Among the lines of data below, reproduce only those from the one with "Ba3CaSn2O6 (space group" through the one with "Within r2SCAN, InMo3S3", exactly as they stand, both ends included.
Start of Dataset
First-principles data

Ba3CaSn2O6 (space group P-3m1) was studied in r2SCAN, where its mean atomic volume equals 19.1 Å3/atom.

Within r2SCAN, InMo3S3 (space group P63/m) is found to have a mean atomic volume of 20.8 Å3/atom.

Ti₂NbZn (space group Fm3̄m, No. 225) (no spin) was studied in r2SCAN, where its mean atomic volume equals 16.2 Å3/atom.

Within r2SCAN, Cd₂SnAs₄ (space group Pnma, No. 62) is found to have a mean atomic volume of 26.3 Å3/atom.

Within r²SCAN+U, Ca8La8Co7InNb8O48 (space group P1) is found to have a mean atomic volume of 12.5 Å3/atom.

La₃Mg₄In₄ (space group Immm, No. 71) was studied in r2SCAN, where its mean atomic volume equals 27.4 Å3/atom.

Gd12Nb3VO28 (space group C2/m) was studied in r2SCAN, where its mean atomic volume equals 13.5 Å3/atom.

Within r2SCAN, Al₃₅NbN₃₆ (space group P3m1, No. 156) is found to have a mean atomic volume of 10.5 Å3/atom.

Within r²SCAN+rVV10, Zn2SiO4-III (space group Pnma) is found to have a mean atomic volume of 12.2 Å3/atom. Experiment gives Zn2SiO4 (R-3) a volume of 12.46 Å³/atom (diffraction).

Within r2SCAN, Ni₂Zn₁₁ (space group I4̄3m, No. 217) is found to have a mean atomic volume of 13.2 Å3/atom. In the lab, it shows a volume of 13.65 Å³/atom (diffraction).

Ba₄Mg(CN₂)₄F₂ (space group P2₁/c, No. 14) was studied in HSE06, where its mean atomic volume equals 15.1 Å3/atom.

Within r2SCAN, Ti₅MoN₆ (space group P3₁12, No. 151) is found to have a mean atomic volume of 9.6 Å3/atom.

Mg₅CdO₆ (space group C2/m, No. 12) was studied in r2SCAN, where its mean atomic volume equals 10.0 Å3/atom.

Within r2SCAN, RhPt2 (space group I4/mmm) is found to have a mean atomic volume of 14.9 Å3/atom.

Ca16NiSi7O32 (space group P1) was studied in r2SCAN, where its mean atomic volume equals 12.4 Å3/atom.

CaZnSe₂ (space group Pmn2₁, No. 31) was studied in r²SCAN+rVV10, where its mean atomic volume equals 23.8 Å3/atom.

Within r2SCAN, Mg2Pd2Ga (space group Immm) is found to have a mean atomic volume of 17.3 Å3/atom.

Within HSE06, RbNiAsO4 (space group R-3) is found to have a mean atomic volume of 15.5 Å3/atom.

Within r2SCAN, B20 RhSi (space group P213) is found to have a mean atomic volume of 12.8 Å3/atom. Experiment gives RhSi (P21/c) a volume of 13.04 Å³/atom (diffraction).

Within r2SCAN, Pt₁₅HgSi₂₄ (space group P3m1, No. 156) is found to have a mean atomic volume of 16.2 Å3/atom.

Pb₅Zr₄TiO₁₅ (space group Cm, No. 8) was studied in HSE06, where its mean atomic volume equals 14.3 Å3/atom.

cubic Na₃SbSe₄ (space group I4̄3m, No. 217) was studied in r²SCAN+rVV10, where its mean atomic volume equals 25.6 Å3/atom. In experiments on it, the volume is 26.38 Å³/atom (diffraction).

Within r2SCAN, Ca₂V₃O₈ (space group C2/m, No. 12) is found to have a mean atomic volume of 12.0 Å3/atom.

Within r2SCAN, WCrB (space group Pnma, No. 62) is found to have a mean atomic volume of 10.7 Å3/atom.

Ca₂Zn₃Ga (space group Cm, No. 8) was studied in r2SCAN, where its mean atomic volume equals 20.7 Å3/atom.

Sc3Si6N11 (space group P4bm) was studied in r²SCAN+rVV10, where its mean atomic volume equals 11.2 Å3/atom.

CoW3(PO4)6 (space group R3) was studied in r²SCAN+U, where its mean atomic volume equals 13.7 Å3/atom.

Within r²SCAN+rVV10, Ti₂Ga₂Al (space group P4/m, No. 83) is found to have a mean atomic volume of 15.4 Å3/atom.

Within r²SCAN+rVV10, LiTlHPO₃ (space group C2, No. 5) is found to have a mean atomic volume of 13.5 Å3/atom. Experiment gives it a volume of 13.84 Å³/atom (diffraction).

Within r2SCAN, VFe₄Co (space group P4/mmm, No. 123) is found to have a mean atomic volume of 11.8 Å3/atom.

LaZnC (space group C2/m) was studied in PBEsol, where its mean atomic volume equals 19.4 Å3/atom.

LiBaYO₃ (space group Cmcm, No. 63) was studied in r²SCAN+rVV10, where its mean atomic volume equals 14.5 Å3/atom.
End of Dataset
Start of Dataset
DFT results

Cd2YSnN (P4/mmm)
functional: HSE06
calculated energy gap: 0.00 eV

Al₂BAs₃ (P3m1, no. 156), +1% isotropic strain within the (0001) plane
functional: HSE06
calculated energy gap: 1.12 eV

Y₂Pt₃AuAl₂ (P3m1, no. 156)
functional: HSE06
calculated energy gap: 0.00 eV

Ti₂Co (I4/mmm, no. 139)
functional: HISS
End of Dataset
Start of Dataset
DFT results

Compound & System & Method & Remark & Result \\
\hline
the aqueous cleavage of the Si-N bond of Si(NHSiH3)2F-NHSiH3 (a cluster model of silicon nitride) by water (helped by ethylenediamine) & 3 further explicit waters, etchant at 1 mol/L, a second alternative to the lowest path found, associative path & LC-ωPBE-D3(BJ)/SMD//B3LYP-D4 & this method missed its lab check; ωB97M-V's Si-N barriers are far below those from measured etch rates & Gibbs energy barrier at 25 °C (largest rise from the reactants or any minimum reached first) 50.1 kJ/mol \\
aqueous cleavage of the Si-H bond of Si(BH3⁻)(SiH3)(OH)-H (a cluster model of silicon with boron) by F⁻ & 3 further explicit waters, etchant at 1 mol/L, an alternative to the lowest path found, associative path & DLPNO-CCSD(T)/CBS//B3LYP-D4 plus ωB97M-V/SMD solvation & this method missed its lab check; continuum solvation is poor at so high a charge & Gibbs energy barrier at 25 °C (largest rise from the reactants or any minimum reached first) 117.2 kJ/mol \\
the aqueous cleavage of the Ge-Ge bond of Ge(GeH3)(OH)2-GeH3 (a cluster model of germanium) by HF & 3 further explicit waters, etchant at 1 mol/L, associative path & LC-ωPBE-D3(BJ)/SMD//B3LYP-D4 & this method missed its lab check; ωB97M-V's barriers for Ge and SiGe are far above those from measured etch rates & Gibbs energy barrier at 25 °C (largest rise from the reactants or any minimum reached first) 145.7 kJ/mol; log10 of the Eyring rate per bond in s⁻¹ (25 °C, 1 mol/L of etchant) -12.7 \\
End of Dataset
[Result]
Ba3CaSn2O6 (space group P-3m1) was studied in r2SCAN, where its mean atomic volume equals 19.1 Å3/atom.

Within r2SCAN, InMo3S3 (space group P63/m) is found to have a mean atomic volume of 20.8 Å3/atom.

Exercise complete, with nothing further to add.